These reviews of films playing at the London Film Festival are from viewings at the press preview days. The festival runs from October 2nd-13th. You'll find links to tickets for these films at the end of this post. At time of writing, tickets are still available for all screenings of both films.
I Lost My Body
Dir: Jérémy Clapin
As a disembodied hand searches for its former owner, we watch in parallel as Naoufel (Hakim Faris) falls for Gabrielle (Victoire Du Bois), who he first meets as a voice on an intercom when he’s supposed to deliver a pizza to her.
Jérémy Clapin’s first feature is first and foremost a beautiful piece of hand-drawn animation. The human characters are expressive, with a slightly sketchy look but fluid and engaging animation that gives them all character. What is more remarkable though is the animation of the disembodied hand and the world it moves through. Obviously, we are seeing much of what the hand goes through from its level and the realistic drawing of the environment around it and the things it interacts with - notably rats and a pigeon - makes its journey feel all the more perilous and takes us on that journey with it. In addition to that is the brilliance of the animation of the hand itself. Without eyes, a mouth or even an interior voice, the hand feels like a full character. From it, we get a sense of struggle—gripping on to a drainpipe for dear life—and of longing, as it ventures on its long quest. In many ways, it may be the character we end up feeling most empathy for, which is an incredible achievement.
The relationship between Naoufel and Gabrielle is sweetly drawn. It’s hard not to identify with the slightly inept ways that Naoufel tries to tell Gabrielle who he is, aborting the mission several times through nerves. It’s also interesting and refreshing to see how Gabrielle, and through her the film, views these gestures by Naoufel as compared to how a romantic comedy of ten or twenty years ago might have.
As much as I loved the animation and the expressive but not instructive score by Dan Levy of The Dø, I Lost My Body ends up feeling a bit slight. Once we see how everything connects up, the last ten minutes are a little underwhelming and don’t really deliver the emotional punch the rest of the film appears to have been trying to lead to. There are lovely moments here, and the whole section of the film focused on the hand is remarkable, but ironically it might ultimately be a little less than the sum of its parts.
Dir: Orcun Behram
The idea of a government using a broadcast to control its population is barely a sci-fi concept when one considers things like North Korean state TV and even the relationship between Fox News and the Trump administration. The Antenna is set in Turkey and shows us the first night of operations of a new government broadcast from the point of view of a single apartment building where, as soon as the dish to receive the broadcast is installed, escalating chaos ensues.
For his first film, writer/director Orcun Behram draws on many influences. This wouldn’t necessarily be a problem in itself, but he fails to establish much of an identity of his own and so what we end up with is a patchwork of those influences and a film that feels hugely derivative of better things that have come before. The main thrust of the plot is essentially a combination of two David Cronenberg films; the still underrated Shivers and one of his true masterpieces, Videodrome. As the insidious influence of the dish and the broadcast become more present, black sludge begins to ooze out of walls, taps and other outlets, calling to mind the black oil that was such a feature of the conspiracy episodes of The X Files. These are just the most glaring examples, and the ones by which The Antenna suffers most by comparison.
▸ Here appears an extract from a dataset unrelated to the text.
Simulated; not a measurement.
{"property": "how strain changes a hop's barrier", "host": "germanium", "formula": "Ge", "defect": "an interstitial Au", "symbol": "Au_i", "method": "Plane-wave PAW DFT, in a supercell of 256 sites with one k-point away from Γ, Gaussian smearing of 0.01 eV and no symmetry, at 0 K and without vibrations, dispersion or spin–orbit coupling. The starts are the lowest form and the highest saddle of the lowest path for long-range travel that a search with elastic bands had found in r²SCAN, without strain and with an older build. r²SCAN relaxed the atoms to 0.005 eV/Å without strain, and to 0.01 at each strain of the series. The saddle, to twice those forces, came from a minimum-mode search that tested its curvature and order once but not its ends, and was mostly followed by relaxations across that mode and our own Newton steps along it. HSE06 and PBEsol each moved the atoms again, without strain. Each method has its own lattice and elastic constants, and its cutoff's middle is 450 eV in r²SCAN, 390 eV in HSE06 and 390 eV in PBEsol. Each relaxed cell was searched for lower electronic states. A strained one starts from the unstrained structure and magnetic order, so another form may come lower under strain. Dipoles come from the stress less the perfect supercell's, averaged over the defect's own symmetry. Charged formation energies have Kumagai and Oba's correction, with r²SCAN's static permittivity and its slope in the strain. Their dipoles take the band edge's own slope, in place of the program's estimated offset. A barrier is a plain difference of energies.", "known_error": "This kind missed its check against measurements. The main methods missed five measured migration volumes, all small, by 93% of their mean size on average. Only one was in a host with a gap, germanium, where r²SCAN has the right sign but over twice the size. No saddle's anisotropy was checked.", "definitions": "Strain and stress are positive in tension. The conventional cell's a lies along x and its b in the plane of x and y, and tensors are listed as xx, yy, zz, yz, xz and xy. The elastic dipole is minus the formation energy's slope in the strain, with the atoms' chemical potentials fixed. The relaxation volume is that energy's slope in the pressure, where 1 Å³ is 6.24 meV/GPa. It's the crystal's change of volume at a fixed number of sites. A charged defect's values depend on where its electrons go, and have the Fermi level tied to the valence band's top unless they name the conduction band. Where a strain splits either edge, dipoles and slopes take its mean. Germanium's gap and conduction edge are taken at L, as in the real crystal, though a method can put Γ lower. The barrier is the saddle's energy over the lowest form's, which needn't lie beside it, and leaves out the defect's formation. The migration dipole is the saddle's less the mean over the lowest form's orientations, and a positive migration volume means that pressure raises the barrier. Under biaxial strain the crystal is a film on the named plane with a free face, and under uniaxial stress a bar along the named direction with free sides, both by linear elasticity. Slopes are for the printed orientation under each equivalent plane or direction. The series takes at each sign the one that lowers the energy most, as if the defect could turn, and does so for the form and the saddle separately, so it gives the easiest copy of this hop, which needn't be enough for long-range travel. The barrier's slopes hold only while a strain splits the lowest form's orientations by less than kT.", "notes": ["This charge needn't be the stable one at a given Fermi level.", "The test that the saddle is of first order didn't settle."], "host_crystal": {"space_group": "Fd-3m", "a_b_c_Å": {"r²SCAN": [5.676, 5.676, 5.676], "HSE06": [5.686, 5.686, 5.686], "PBEsol": [5.676, 5.676, 5.676]}, "volume_per_atom_Å3": {"r²SCAN": 22.86, "HSE06": 22.98, "PBEsol": 22.85}, "bulk_modulus_GPa": {"r²SCAN": 72, "HSE06": 72, "PBEsol": 68}, "elastic_constants_in_r²SCAN_GPa": {"C11": 127, "C12": 44, "C44": 67}, "band_gap_eV": {"r²SCAN": 0.43, "HSE06": 0.74, "PBEsol": 0.09}, "gap_under_pressure_meV_per_GPa": {"r²SCAN": 46.5, "HSE06": 50.6, "PBEsol": 44.1}}, "lowest_form": {"charge": 1, "net_spin_μB": 0, "structure_in_r²SCAN": {"point_group_within_0.04_Å": "-3m", "in_words": "One Au lies between the sites, with 6 Ge at 2.55 Å.", "nearest_atoms_Å": ["Au 0.00 0.00 0.00", "Ge 0.77 0.77 -2.30", "Ge 0.77 -2.30 0.77", "Ge 2.30 -0.77 -0.77", "Ge -2.30 0.77 0.77", "Ge -0.77 2.30 -0.77", "Ge -0.77 -0.77 2.30"]}, "Bader_charges_and_volumes_in_r²SCAN": "Au -0.44 e and 21.9 Å³", "elastic_dipole_eV": {"r²SCAN": [10.7, 10.7, 10.7, -1.0, -1.0, -1.0], "HSE06": [10.4, 10.4, 10.4, -1.0, -1.0, -1.0], "PBEsol": [9.8, 9.8, 9.8, -0.9, -0.9, -0.9]}, "relaxation_volume_Å3": {"r²SCAN": 23.8, "HSE06": 23.0, "PBEsol": 23.2}, "relaxation_volume_with_the_Fermi_level_at_the_conduction_band_Å3": {"r²SCAN": 31.3, "HSE06": 31.1, "PBEsol": 30.2}}, "saddle": {"charge": 1, "net_spin_μB": 0, "structure_in_r²SCAN": {"point_group_within_0.04_Å": "mm2", "in_words": "One Au lies between the sites, with 4 Ge at 2.58 to 2.62 Å and 6 Ge at 2.84 to 2.96 Å.", "nearest_atoms_Å": ["Au 0.00 0.00 0.00", "Ge 1.44 1.52 -1.52", "Ge 1.44 -1.52 1.52", "Ge -1.56 1.49 1.49", "Ge -1.56 -1.49 -1.49", "Ge 2.84 0.00 0.00", "Ge -0.06 -2.90 0.01", "Ge -0.06 2.90 -0.01", "Ge -0.06 0.01 -2.90", "Ge -0.06 -0.01 2.90", "Ge -2.96 0.00 0.00"]}, "Bader_charges_and_volumes_in_r²SCAN": "Au -0.29 e and 20.8 Å³", "elastic_dipole_eV": {"r²SCAN": [9.4, 9.4, 9.4, -0.4, 0.0, 0.0], "HSE06": [9.1, 9.1, 9.1, 0.0, 0.0, 0.0], "PBEsol": [8.7, 8.7, 8.7, 0.0, 0.0, 0.0]}, "relaxation_volume_Å3": {"r²SCAN": 21.1, "HSE06": 20.2, "PBEsol": 20.4}, "relaxation_volume_with_the_Fermi_level_at_the_conduction_band_Å3": {"r²SCAN": 28.6, "HSE06": 28.3, "PBEsol": 27.5}}, "hop": {"largest_moves_between_its_ends": "Au by (0.0, 1.4, 1.4) Å", "barrier_eV": {"r²SCAN": 0.27, "HSE06": 0.18, "PBEsol": 0.15}, "migration_dipole_eV": {"r²SCAN": [-1.2, -1.2, -1.2, -0.4, 0.0, 0.0], "HSE06": [-1.2, -1.2, -1.2, 0.0, 0.0, 0.0], "PBEsol": [-1.2, -1.2, -1.2, 0.0, 0.0, 0.0]}, "migration_volume_Å3": {"r²SCAN": -2.7, "HSE06": -2.7, "PBEsol": -2.8}, "slopes_of_the_barrier": {"meV_per_%_of_biaxial_strain": {"(0 0 1), (0 1 0), (1 0 0)": {"r²SCAN": 16, "HSE06": 16, "PBEsol": 14}}, "meV_per_%_of_strain_under_uniaxial_stress": {"[1 1 0], [1 -1 0], [1 0 -1], [1 0 1]": {"r²SCAN": 8, "HSE06": 8, "PBEsol": 7}, "[0 1 1]": {"r²SCAN": 12, "HSE06": 8, "PBEsol": 7}, "[0 1 -1]": {"r²SCAN": 3, "HSE06": 8, "PBEsol": 7}}}, "classical_rates_with_an_assumed_prefactor_of_1e13_per_s": {"at_400_°C": "A method's barrier is under 3 kT, so such a rate doesn't apply."}}, "agreement_of_the_methods": "Each of the defect's volumes and slopes has 3 methods. Of the 7 that aren't close to zero, they agree on every sign, and their range is a median 4% of the largest size. With r²SCAN in a supercell of 440 sites with its own shape and k-point, the migration volume is -2.7 Å³ against -2.7, which differs by 0% of the host's volume per atom. Its dipole's components change by up to 0.0 eV and its principal values by 0.0, of at most 1.6.", "series_in_r²SCAN": {"hydrostatic_pressure": {"volume_change_%": [-1.5, 0.0, 1.5], "pressure_GPa": [1.12, 0.0, -1.04], "lowest_form": {"mean_distance_from_Au_to_its_6_nearest_Ge_Å": [2.538, 2.547, 2.555]}, "saddle": {"mean_distance_from_Au_to_its_5_nearest_Ge_Å": [2.641, 2.649, 2.657]}, "barrier_eV": [0.251, 0.27, 0.288]}, "biaxial_strain_on_(0 0 1)_unless_another_is_named": {"strain_%": [-2.0, -1.0, 0.0, 1.0, 2.0], "stress_GPa": [-3.03, -1.46, 0.0, 1.35, 2.52], "volume_change_per_unit_strain": 1.3, "lowest_form": {"mean_distance_from_Au_to_its_6_nearest_Ge_Å": [2.532, 2.539, 2.547, 2.554, 2.562]}, "saddle": {"mean_distance_from_Au_to_its_5_nearest_Ge_Å": [2.629, 2.639, 2.649, 2.659, 2.669]}, "barrier_eV": [0.223, 0.25, 0.27, 0.282, 0.285]}, "uniaxial_stress_along_[1 1 0]_unless_another_is_named": {"strain_%": [-1.0, 0.0, 1.0], "stress_GPa": [-1.42, 0.0, 1.34], "volume_change_per_unit_strain": 0.64, "lowest_form": {"direction": ["[1 1 0]", null, "[1 -1 0]"], "mean_distance_from_Au_to_its_6_nearest_Ge_Å": [2.545, 2.547, 2.552]}, "saddle": {"direction": ["[0 1 1]", null, "[0 1 -1]"], "mean_distance_from_Au_to_its_5_nearest_Ge_Å": [2.623, 2.649, 2.624]}, "barrier_eV": [0.261, 0.27, 0.275]}}, "run_times": ["r²SCAN relaxation and search for lower states of the perfect supercell, in the DFT code, 2 runs (256 to 440 atoms): 252 to 864 s each on 32 vCPUs (AMD EPYC).", "r²SCAN relaxation and search for lower states, in the DFT code, 3 runs (257 to 441 atoms): 556 to 4,000 s each on 32 vCPUs (AMD EPYC, Intel Xeon).", "r²SCAN relaxations and searches for lower states under strain of the perfect supercell, in the DFT code, 6 runs (256 atoms): 372 to 753 s each on 32 vCPUs (AMD EPYC).", "r²SCAN relaxations and searches for lower states under strain, in the DFT code (257 atoms): 4,222 s on 32 vCPUs (AMD EPYC).", "r²SCAN saddle search and search for lower states, in the DFT code, 2 runs (257 to 441 atoms): 1,293 to 6,490 s each on 32 vCPUs (AMD EPYC, Intel Xeon).", "r²SCAN saddle searches and searches for lower states under strain, in the DFT code (257 atoms): 5,307 s on 32 vCPUs (Intel Xeon).", "HSE06 relaxation and search for lower states of the perfect supercell, in the DFT code (256 atoms): 84 s on one H200.", "HSE06 relaxation and search for lower states, in the DFT code (257 atoms): 89 s on one H200.", "HSE06 saddle search and search for lower states, in the DFT code (257 atoms): 97 s on one H200.", "PBEsol relaxation and search for lower states of the perfect supercell, in the DFT code (256 atoms): 150 s on 32 vCPUs (AMD EPYC).", "PBEsol relaxation and search for lower states, in the DFT code (257 atoms): 312 s on 32 vCPUs (Intel Xeon).", "PBEsol saddle search and search for lower states, in the DFT code (257 atoms): 349 s on 32 vCPUs (Intel Xeon)."]}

Taken on its own merits, The Antenna does occasionally show that Behram has some visual promise. An early sequence of Mehmet (Ihsan Önal), the maintenance worker who is the first to sense that there is something wrong at the building and that the dish is the cause, walking to work makes striking use of the imposing, towering, straight lines of the buildings he walks past. There are also a couple of standout sequences in the last fifteen minutes or so; an attack, under flickering lights, on Yasemin (Gül Arici) is visceral and brutal, and the long held close up on her in the aftermath is effective. The final sequence also shows some flair, especially in the choice to show one attack from outside the building it happens in, which accentuates the shock by stripping out the sound.
Unfortunately, the journey to and time between these sequences is filled with long and slow scenes that want to revel in the film’s imagery but do little to repay that investment of time. The pace is often painful, every camera movement is agonisingly slow and the characters seem to move as if they are walking through the black sludge we see so much of. Sometimes a slow pace can work to build tension, but it’s so obvious where the film is going and what it’s trying and failing to say that instead it simply tests the patience. At 115 minutes, The Antenna feels long, and it could lose half an hour just through recutting to quicken the pace. The overarching message is one that has been advanced with more force and clarity in many films over the years, and the screenplay fails to get under the skin of either its central idea or its characters. It is possible there are resonances an English speaking audience will miss unless they are familiar with Turkey and its politics, but even if that’s the case, the film doesn’t deliver much of substance that is accessible to a wider audience.
There are a few flashes of promise here, but for the most part, The Antenna is a slow and boring slog that will make you wish you were watching any one of the films it so liberally cribs its ideas from.